What is the statistical importance of “median” and “mode?”

344 views

[ad_1]

Inspired by a question about standard dev, this one is a question that has been bugging me for years. I’ve been using the mean and stdev a lot in my work and during my college years, but I never really used median and mode outside when it was introduced. I’ve seen no use for it so far. So, ELI5? especially to those people who use this frequently.

In: Mathematics
[ad_2]

Median is good for excluding the extreme elements. Consider the difference between the mean income of a nation and the median income.

The mean income is enormously skewed by the Gates and Bezos of the world who have extreme wealth. In contrast, the median wealth gives us a far better appreciation of what we really want to know: how much money a ‘normal’ person makes.

Mode is generally only used with discrete sets, so it doesn’t really fit the same sort of problems that mean/median do. An example would be a multiple choice quiz you administer to your class. The right answer is C, but the mode answer is B. This allows you to identify a common misunderstanding about your class.

Mode is useful for where there isn’t a continuity. For example what is the most popular car color?

Median is useful for where the distribution isn’t normal about the mean, where outliers have an outsize impact – income is a fairly common example here. A small but very wealthy group can move the mean income to the point it starts to lose value when it comes to telling you about a populations economic standing.

Not sure about mode, but I’ll take a stab at median. Median is often preferable to mean/average for most statistical purposes. The reason is that the mean/average can be skewed by outliers. Thus, the median is often a better representation of the “typical” value for non-normal distributions.
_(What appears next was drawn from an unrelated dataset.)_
Relaxed structures: Pm-3m NdHg(111) on Fm-3m HfO2(111)

3 cells of NdHg(111) on 7 of HfO2(111), with [11-2] along [2-31]; the film is strained by +1.3% and +1.3% in the plane and −0.9% along its normal. The learned potential PET-MAD placed the film on the substrate, for up to three pairs of terminations. DFT then relaxed up to 6 Å on each side of the interface, with the rest of the substrate held and the rest of the film rigid, and the same atoms of each slab alone.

Example: In the U.S., mean/average household income is about $90,000. But the U.S. has lots of ultra-wealthy people who are skewing that mean. *Median* household income is only around $60,000, which is a better measure of the “typical” income of an American household.

The median is the middle value of the ordered list of all values. If the number of values is even, it’s the average of the two middle ones. It is often used in big data stuff because it’s more resistant to outliers than the average.

If you pull data from some kind of sensor and it somehow messes up for a brief period and creates values vastly above of the usual range, the average is gonna go up as well. The median will stay the same though because it completely ignores what’s going on at the upper end and only tries to find the middle value.

The mode is the most common value in the list. It mostly appears in statistics stuff because it is the most likely value to appear if you pick one from the list at random.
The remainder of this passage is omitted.